Check for these fixable issues before the inspection:
- Check the water tank for leaks and damage. 100% of water tanks containing water meant for human consumption must be protective coatings and linings.
- Give the roof a good look-over. It’s easy to miss roof damage because, to be fair, nobody spends much time up there. Make sure your gutters are clear of debris and do a thorough check for damage. Damaged or missing tiles should be fixed or replaced before inspection time.
- Fix any minor plumbing issues. You might be used to your toilet running for a long time, but you can save yourself from inspection issues easily and inexpensively with a trip to the hardware store.
- Also double-check all your doors, cabinets and anything with hinges. Doors should always fit squarely into their frames, locks shouldn’t jam, and doorknobs shouldn’t feel loose when pulled. Most door-related issues are simple fixes requiring only a screwdriver and a minimal amount of know-how, but it’ll make your home seem nicer to buyers and inspectors alike.
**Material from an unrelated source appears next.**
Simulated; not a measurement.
{"material": "Fm-3m CoSi₂(111) on Fm-3m NiSi₂(111)", "family": "joints between two conductors", "design": {"substrate": "NiSi2", "film": "CoSi2", "fit": 1}, "method": "One abrupt interface between two stoichiometric slabs in vacuum, at 0 K, with the film strained to the substrate. Indices are on the axes of each space group's standard setting. Each crystal was relaxed beforehand in r²SCAN+rVV10 in VASP. The learned potential PET-MAD ranked its faces and endings, and with D3 chose the arrangement, and but for magnetic metals and some other magnets set the film's thinning and inner displacements and each slab's far face, which DFT holds as they are. r²SCAN+rVV10 in our DFT code (PAW, 480 eV, dipole correction) relaxed up to 6 Å on each side of the interface, and the same atoms of each slab alone, for up to three pairs of endings. The values are those of the pair with the highest work of separation less the cost of its two cuts, which is the potential's less what the bare slabs gain in DFT.", "check_against_measurements": {"summary": "The works were compared with published values for 30 pairs. The 6 pairs of solid elements, whose values rest on estimated surface energies, were 0.27 J/m² off (root mean square), but the 24 of a metal on a carbide, nitride or boride, mostly measured as liquid drops and then raised by 28% (the median by which the solid metals' calculated surface energies exceed their liquids' measured surface tensions), were 1.3 J/m² too high on average, and their differences hardly beat predicting none (1.15 against 1.26 J/m²). The work functions of 41 faces, nearly all of elements, were 0.31 eV off, and 0.11 eV too low on average. Works between other compounds, and the distance, are unchecked. About a fifth of the library was added after this comparison: most of its magnets, ordered alloys and semimetals, every crystal of over 24 atoms, and those with Pr, Nd or a noble gas.", "properties": {"work of separation": {"bar": "missed, with an error in a change of 1.18 J/m², against a bar of 0.45 and 1.44 for predicting no change", "least_change_taken_as_resolved": "1.45 J/m²"}, "contact potential": {"bar": "missed, with an error in a change of 0.41 eV, against a bar of 0.30 and 0.82 for predicting no change", "least_change_taken_as_resolved": "0.45 eV"}}}, "warnings": ["Nothing tests how far the two crystals would react in time, or whether this interface could be grown. Other faces, endings or oxygen contents can give very different values."], "substrate": {"formula": "NiSi2", "space_group": "Fm-3m", "lattice_lengths_A": [5.375, 5.375, 5.375], "face": "(111)", "cells_in_the_ending": 1, "outer_planes_before_relaxing": "Si, Ni at 0.8 Å, Si at 1.6 Å", "on_the_relaxed_bare_face": "each element's outermost atom lies at a depth of 0.0 Å for Si and 0.7 Å for Ni", "bare_work_function_eV": 4.65}, "film": {"formula": "CoSi2", "space_group": "Fm-3m", "lattice_lengths_A": [5.308, 5.308, 5.308], "face": "(111)", "cells_in_the_ending": 1, "outer_planes_before_relaxing": "Si, Co at 0.8 Å, Si at 1.5 Å", "on_the_relaxed_bare_face": "each element's outermost atom lies at a depth of 0.0 Å for Si and 0.6 Å for Co", "note": "The lattice lengths are the unstrained crystal's, and the bare levels the strained film's.", "bare_work_function_eV": 5.19}, "fit": "1 cell of CoSi₂(111) on 1 of NiSi₂(111), with [01-1] along [10-1], in 12.5 Å² and 24 atoms; the film is strained by +1.2% and +1.2% in the plane and −0.7% along its normal", "values": {"work_of_separation_J_per_m2": 3.47, "shortest_distance_across_A": 2.23, "contact_potential_eV": 0.54}, "standard_errors": {}, "definitions": {"work_of_separation_J_per_m2": "The energy to part the interface into two relaxed slabs, with the film still strained.", "shortest_distance_across_A": "The shortest distance between an atom of the substrate and one of the film.", "contact_potential_eV": "The film's work function less the substrate's, on the bare faces that join."}, "search": ["the learned potential PET-MAD, with D3's dispersion, relaxed 32 placings, and has a work of separation of 3.69 J/m² for this one", "NiSi₂ ends, before relaxing and in one cell of its face, in Si, Ni at 0.8 Å, Si at 1.6 Å", "CoSi₂ ends, before relaxing and in one cell of its face, in Si, Co at 0.8 Å, Si at 1.5 Å"], "other_endings": [], "bonding": "shortest distance across 2.23 Å (Co–Si, the film's atom first); contacts within 1.17 times their covalent radii and 0.7 Å of both atoms' shortest: Co–Si 8.0 per nm² at 2.23 Å, Si–Ni 8.0 per nm² at 2.39 Å", "structure": {"cell_A": [[3.8, 0.0, 0.0], [-1.9, 3.291, 0.0], [0.0, 0.0, 35.84]], "symbols": "Si Ni Si Si Ni Si Si Ni Si Si Ni Si Si Co Si Si Co Si Si Co Si Si Co Si", "substrate_atoms": 12, "positions_from_the_learned_potential_A": [[-0.0, 2.2, 6.56], [3.8, 0.0, 7.32], [1.9, 1.1, 8.04], [3.8, 0.0, 9.61], [1.9, 1.1, 10.41], [-0.0, 2.2, 11.16], [1.9, 1.1, 12.71], [-0.0, 2.19, 13.47], [-1.9, 3.29, 14.23], [0.0, 2.19, 15.81], [-1.9, 3.29, 16.52], [1.9, 1.1, 17.34], [0.01, 2.19, 29.28], [1.92, 1.09, 28.68], [-1.89, 3.29, 27.93], [1.91, 1.1, 26.38], [-1.89, 3.29, 25.63], [0.01, 2.19, 24.89], [-1.89, 3.29, 23.34], [0.01, 2.19, 22.6], [1.91, 1.1, 21.88], [0.01, 2.19, 20.34], [1.91, 1.09, 19.56], [-1.89, 3.29, 18.9]], "relaxed_positions_A": [[-0.0, 2.2, 6.56], [3.8, 0.0, 7.32], [1.9, 1.1, 8.04], [3.8, 0.0, 9.61], [1.9, 1.1, 10.41], [-0.0, 2.2, 11.16], [1.89, 1.1, 12.71], [-0.01, 2.2, 13.48], [-1.91, 3.29, 14.24], [-0.01, 2.2, 15.81], [-1.91, 3.3, 16.53], [1.89, 1.1, 17.36], [-0.01, 2.2, 29.33], [1.89, 1.1, 28.73], [-1.91, 3.3, 27.98], [1.89, 1.11, 26.43], [-1.91, 3.3, 25.68], [-0.01, 2.2, 24.94], [-1.89, 3.29, 23.38], [0.01, 2.19, 22.65], [1.9, 1.1, 21.91], [0.0, 2.2, 20.37], [1.9, 1.1, 19.59], [-1.9, 3.3, 18.92]], "largest_force_eV_per_A": 0.042}, "run_times": ["structure search with the learned potential PET-MAD and D3 (24 atoms): 62 s on 16 vCPUs (AMD EPYC).", "r²SCAN+rVV10 relaxation of a slab in our DFT code, 3 runs (12 to 24 atoms): 21 to 72 s each on 16 vCPUs (AMD EPYC, Intel Xeon).", "r²SCAN+rVV10 single point of a slab in our DFT code, 3 runs (12 to 24 atoms): 7 to 39 s each on 16 vCPUs (AMD EPYC, Intel Xeon)."]}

- You should also replace any broken light bulbs. A broken bulb might suggest to an inspector that you have electrical issues in your home, a concern that could bring you countless headaches if they follow up on it.
Whatever you do before inspection, it’s most important that you take every precaution you can. A failed inspection can cause a deal to fall through and leave you with the repair costs.
Thoroughness Has a 100% ROI
Not every tiny detail will be a make-or-break issue for your home’s ROI, but little issues build up fast and subtract from your savings. Taking the time and effort to make your Denver house look its best costs nothing, and it saves you time and energy down the road. Brand advertisement research suggests that it takes five to seven good impressions for a buyer to remember a good feeling about a product. It only takes one bad impression to ruin that feeling, whether it comes from paint chip or a leaky faucet. It’s your job not to let that happen.